Over the past couple of days, we've had a VM that has crashed a number of times. When you try to open the VM console you get a black screen and a yellow MKS error at the top of the console. Strangely enough the VM can still be pinged. After powering it off and on again it boots but after not too long the same thing happens again. Also, vMotion did not work for a number of VMs and fails with the following error:
"The operation is not allowed in the current state"
In the vmkwarning log there are the following entries:
"WARNING: Heap: 2900:
Heap_Align(vmfs3, 6160/6160 bytes, 8 align) failed. caller: 0x41800d8e84e9"

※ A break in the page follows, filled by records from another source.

{"compound": "LaZnAl2Ga", "space_group": "I4mm", "method": "HSE06", "density of states within about 0.2 eV of the Fermi energy [states/eV per atom]": 0.171}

Calculated properties

CaMo2O4 (I41/amd) | GGA-PBEsol (remark: without LO-TO splitting) | top optical phonon 590 cm-1
La3Tl3S3Te2Se (Cm) | r²SCAN | hole mass (harmonic mean over directions) 0.454 m_e | highest zone-centre vibration of the computed cell 221.7 cm⁻¹ | energy of mixing from LaTlSSe and LaTlSTe in the R3m structure 1.664 meV/atom
CuScO2 (C2/m) | GGA-PBEsol | highest zone-centre vibration of the computed cell 692.3 cm⁻¹
CdCoS2 (P-4m2) | rVV10 (remark: not the ground state) | bulk modulus 31 GPa
double perovskite Ba2LuSbO6 | r²SCAN | theoretical band gap 4.3 eV
TiMoSi2 (Pmm2) | r2SCAN+rVV10 | density of states within about 0.2 eV of the Fermi level 0.423 states/eV per atom | mean Fermi velocity 5.662 10⁵ m/s | Drude plasma energy (mean over directions) 5.501 eV | resistivity times mean free path, ρλ (mean over directions) 10.95 10⁻¹⁶ Ω m²
ZnO | GGA-PBEsol (remark: without LO-TO splitting) | top optical phonon 530 cm-1; vs experiment: highest zone-centre phonon 552 cm⁻¹ (the silent B1 mode, at 10 K, by inelastic neutron scattering, on a single crystal)
ε-FeSi (P213) | MS-B86bl | energy relative to the CsCl type structure 13.37 meV/atom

First-principles data

PBEsol run on ordered Zr₀.₅Ti₀.₅S₂ (P2₁/m), neutral native S interstitial, 24-site supercell, all Δμ = 0 relative to the elemental phases finished: E_f = 1.5 eV
r2SCAN run on SnGe (P3m1), neutral Sn vacancy (site 1 of 3), 24-atom cell, Ge-rich (remark: doubtful: it includes the strain energy of another functional's geometry) finished: E_f = 2.7 eV
PET-OMat-S (machine-learned potential) run on LiFeP (P4/nmm), neutral Fe vacancy, 24-atom cell, from the pure elements finished: E_f = 1.6 eV
PET-OMat-S+D3(BJ) (machine-learned potential) run on ordered Mg₀.₅Zn₀.₅Se (P3m1), neutral missing Mg atom, 36-site supercell, all Δμ = 0 relative to the elemental phases finished: E_f = 4.5 eV
PBE run on Al₄GaP₄As (Cm), neutral missing Al atom (site 4 of 4), 30-site supercell, all Δμ = 0 relative to the elemental phases finished: E_f = 4.8 eV
PET-OMat-S (machine-learned potential) run on GaAlN2 (P3m1), neutral Al vacancy, 36-atom cell, from the pure elements finished: E_f = 9.2 eV
PBEsol run on ordered Hf₀.₇₅Zr₀.₂₅O₂ (Pmm2), neutral missing Hf atom (site 1 of 2), 24-site supercell, all Δμ = 0 relative to the elemental phases finished: E_f = 17.1 eV
PET-OMat-S (machine-learned potential) run on VZr (Pm-3m), neutral Zr-on-V antisite, 32-atom cell, Zr-rich finished: E_f = 0.4 eV
PET-OMat-S (machine-learned potential) run on L21 AlFeCo₂, neutral Co antisite on the Al site, 32-site supercell, all Δμ = 0 relative to the elemental phases finished: E_f = 1.7 eV
PET-OMat-S (machine-learned potential) run on InAlP2 (P3m1), neutral In vacancy (site 1 of 2), 32-atom cell, from the pure elements finished: E_f = 3.8 eV
PBEsol run on ScAlO3 (R3c), neutral O vacancy, 70-atom cell, from the pure elements finished: E_f = 6.6 eV
r2SCAN run on SnC (P63mc), neutral Sn interstitial, 36-atom cell, Sn-rich finished: E_f = 8.2 eV
LDA run on orthorhombic FeS₂, neutral H in an interstitial position, sulfur-rich, 24 atoms/cell (remark: doubtful: it includes the strain energy of another functional's geometry) finished: E_f = 1.3 eV
SCAN run on Al₂Ti (I4₁/amd), neutral Ti antisite on the Al site (next to 8 Al and 4 Ti), aluminum-rich, 24 atoms/cell (remark: doubtful: it includes the strain energy of another functional's geometry) finished: E_f = 1.9 eV
SevenNet-0 (machine-learned potential) run on TiN, neutral missing N atom, titanium-rich, 32 atoms/cell finished: E_f = -0.9 eV
PBE run on ilmenite-type SnMgO₃ (R3̄), neutral missing Mg atom, 40-site supercell, all Δμ = 0 relative to the elemental phases (remark: doubtful: it includes the strain energy of another functional's geometry) finished: E_f = 9.4 eV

"The operation is not allowed in the current state"
In the vmkwarning log there are the following entries:
"WARNING: HBX: 1889:
Failed to initialize VMFS3 distributed locking on volume
50d136be-62d92875-869a-10604bace2cc: Out of memory"
"WARNING: Fil3: 2034:
Failed to reserve volume f530 28 1 50d136be 62d92875 6010869a cce2ac4b 0 0 0 0
0 0 0"
"WARNING: Heap: 2525:
Heap vmfs3 already at its maximum size. Cannot expand."
I found a KB article and a post from Cormac Hogan that explains the issue.
In ESXi 5.0 U1 the default VMFS heap size is set to 80 which means that the maximum total size of open vmdk files is 8 TB. When that limit is reached, then VMs can't access their disks.
There are two ways to fix this:
- Upgrade to ESXi 5.1 U1 (or ESX 5.0 patch 5)
- Increase the VMFS3.MaxHeapSizeMB to 256 (default is 80) in Configuration -> Advanced Settings and reboot the host
Upgrading to ESXi 5.1 U1 increases the maximum file total size of open vmdk's to 60 TB in stead of 8 TB.
Increasing the heap size to 256 will increase the maximum to 25 TB.